The first category includes structures for which the location, height, structure, floor area ratio and building coverage ratio meet local urban planning and building regulations, but for which construction was carried out without first obtaining a construction license, even if the builder had the right to use the land. This can be corrected at a later date, making the construction legal.
The second category includes structures for which a building license has not been applied for in accordance with the Building Act (建築法), the Regulations for the Management of Buildings in Areas Not Covered by Urban Planning (實施都市計畫以外地區建築物管理辦法) or other regulations.
In practice, there are also other categories: “Old illegal structures” refer to those that existed prior to Feb. 10, 1958, in what was then called Taiwan Province; those built before 1963 in Taipei; and those built before Dec. 21, 1968, in Kaohsiung. When public construction projects are handled, these dates are used to determine whether a demolition fee or subsidy can be issued.

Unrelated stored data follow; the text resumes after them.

{"formula": "S2 Te1", "sg": "P41212", "xc": "PBEsol", "remark": "doubtful", "static dielectric constant κ": 51}
{"formula": "LiVF6 (lithium vanadium fluoride)", "sg": "C2/m", "case": "+2.4% [001] uniaxial strain", "xc": "PBEsol", "remark": "doubtful: two programs disagree under PBEsol", "static dielectric constant κ": 8}
{"formula": "K2RbBiF6 (potassium rubidium bismuth fluoride)", "sg": "R3", "xc": "PBEsol", "static dielectric constant κ": 6}
{"formula": "CsAgMgTe2 (cesium silver magnesium telluride)", "sg": "I-4m2", "xc": "PBEsol", "static dielectric constant κ": 11}
{"formula": "InB4PSb4", "sg": "I-4", "xc": "r²SCAN", "static dielectric constant κ": 14}
{"formula": "Be1 Mg3 S2 Se1 Te1", "sg": "Cm", "case": "+1.6% uniaxial deformation along [010], cell otherwise fixed", "xc": "PBEsol", "static dielectric constant κ": 8}
{"formula": "Al1 B1 Ga1 P3", "sg": "P3m1", "xc": "PBEsol", "remark": "doubtful", "static dielectric constant κ": 11}
{"formula": "Ba4 H4 Se1 Te1", "sg": "Cmmm", "xc": "r²SCAN", "static dielectric constant κ": 14}
{"formula": "MgCdZn3S5 (magnesium cadmium zinc sulfide)", "sg": "R3m", "case": "+2% [1-100] uniaxial strain", "xc": "PBEsol", "static dielectric constant κ": 9}
{"formula": "PdHgF6 (palladium mercury fluoride)", "sg": "R-3", "xc": "r²SCAN", "static dielectric constant κ": 7}
{"formula": "Ba2CaPbSe4 (barium calcium lead selenide)", "sg": "P2/m", "xc": "r²SCAN", "static dielectric constant κ": 19}
{"formula": "Ge1 O5 Y2", "sg": "Cmc21", "case": "biaxial ε∥ = -1%, (001) plane", "xc": "PBEsol", "static dielectric constant κ": 14}
{"formula": "Ba6 S6 Se2 Zr1", "sg": "Fm-3m", "xc": "r²SCAN", "static dielectric constant κ": 14}
{"formula": "Mg3HgS4", "sg": "P-43m", "xc": "PBEsol", "static dielectric constant κ": 9}
{"formula": "BeCd2ZnTe4 (beryllium cadmium zinc telluride)", "sg": "R3m", "xc": "PBEsol", "remark": "doubtful", "static dielectric constant κ": 11}
{"formula": "Rb3AsO4", "sg": "P63", "xc": "r²SCAN", "static dielectric constant κ": 5}
{"formula": "K2 S3 Se1 Ta2", "sg": "P3m1", "xc": "r²SCAN", "remark": "doubtful", "static dielectric constant κ": 11}
{"formula": "Li1 N1 S1 Th1", "sg": "R-3m", "case": "in the LiThNSe lattice", "xc": "r²SCAN", "static dielectric constant κ": 19}
{"formula": "Al1 As2 Ga3 P2", "sg": "Fmm2", "case": "shear strain of +3.6% between the [010] and [001] directions", "xc": "PBEsol", "remark": "doubtful", "static dielectric constant κ": 13}
{"formula": "Sc2MgSe4 (scandium magnesium selenide)", "sg": "R3m", "xc": "PBEsol", "static dielectric constant κ": 21}
{"formula": "Ag2 Mg1 S2 Se2 Si1", "sg": "Pc", "xc": "PBEsol", "remark": "doubtful", "static dielectric constant κ": 9}
{"formula": "NaLiMgCl4 (sodium lithium magnesium chloride)", "sg": "P2/m", "xc": "PBEsol", "static dielectric constant κ": 6}
{"formula": "K2 O6 Te1 Ti1", "sg": "Fm-3m", "xc": "PBEsol", "static dielectric constant κ": 37}
{"formula": "Ba3In2O6 (barium indium oxide)", "sg": "I4/mmm", "xc": "r²SCAN", "static dielectric constant κ": 22}
{"formula": "RbBe2F5 (rubidium beryllium fluoride)", "sg": "C2", "case": "shear strain of +2.25% between the [001] and [010] directions", "xc": "PBEsol", "static dielectric constant κ": 5}
{"formula": "Al1 B1 Ga3 P5", "sg": "Imm2", "xc": "PBEsol", "remark": "doubtful", "static dielectric constant κ": 12}
{"formula": "Sr3BAsO3", "sg": "P63/mmc", "xc": "r²SCAN", "static dielectric constant κ": 11}
{"formula": "Cu4 Lu4 O4 S1 Se3", "sg": "P4mm", "xc": "PBEsol", "remark": "doubtful", "static dielectric constant κ": 21}
{"formula": "ZnS (zinc sulfide)", "sg": "P63mc", "case": "pressure: 10 GPa", "xc": "PBEsol", "static dielectric constant κ": 8, "measured": "ZnS (F-43m) at ambient pressure: static permittivity = 8.9 (300 K, oscillator fit to infrared reflectivity)"}
{"formula": "As2 B5 Sb3", "sg": "Imm2", "xc": "PBEsol", "remark": "doubtful", "static dielectric constant κ": 11}
{"formula": "Mg3STe2", "sg": "Imm2", "xc": "r²SCAN", "static dielectric constant κ": 7}
{"formula": "LN-type ZnTiO3", "case": "-1.5% [0001] uniaxial strain", "xc": "r²SCAN", "static dielectric constant κ": 35, "measured": "unstrained ZnTiO3 (ilmenite, R-3): static permittivity = 19 (ceramic, microwave, 10 GHz)"}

Taipei is also categorizing illegal structures built between 1964 and Aug. 1, 1977, as “existing illegal structures.” If they are not a threat to public safety, traffic, health, the urban landscape or urban planning, photographs are taken of them and they are entered into a registry for management and control, but are temporarily exempt from reporting and demolition.
Demolishing or relocating this kind of illegal structure in a public construction project also allows for a demolition or relocation fee or subsidy, but the amount is lower than for “old illegal structures.”
Structures completed prior to Jan. 10, 1992, in Taiwan Province also meet the Taiwan Province Standards for Determining the Demolition of Illegal Structures (臺灣省違章建築拆除認定基準). They were built without applying for a building license and their demolition can also be delayed.
Regulations for handling illegal structures at the local level also differ.
In Tainan, for example, demolition priority is given to illegal structures built prior to Dec. 24, 2010, for which “construction exceeding more than three floors has been added to a legally defined open space facing a road” or “construction on a rooftop has added more than three floors to a building” or for “a structure occupying a legally defined arcade so that there is less than 1.5m of free space from side to side and police have issued a fine without the issue being addressed.”
There have been media reports saying that both the Taipei and New Taipei City governments plan to tear down all illegal structures.
If these structures are demolished without considering their negative effects on public safety, traffic, health, the urban landscape or urban planning, there is a risk that priorities will be confused.
Is this really the right way to go about things?
Furthermore, is the government capable of tearing down all these illegal structures?
If buildings that are used for rental apartments are demolished, what would happen to the tenants? Would their rents not increase even more? Is there sufficient social housing to accommodate disadvantaged people?
Lee Ji-sheng is an assistant researcher in the Legislative Yuan’s Judiciary and Organic Laws and Statutes Committee.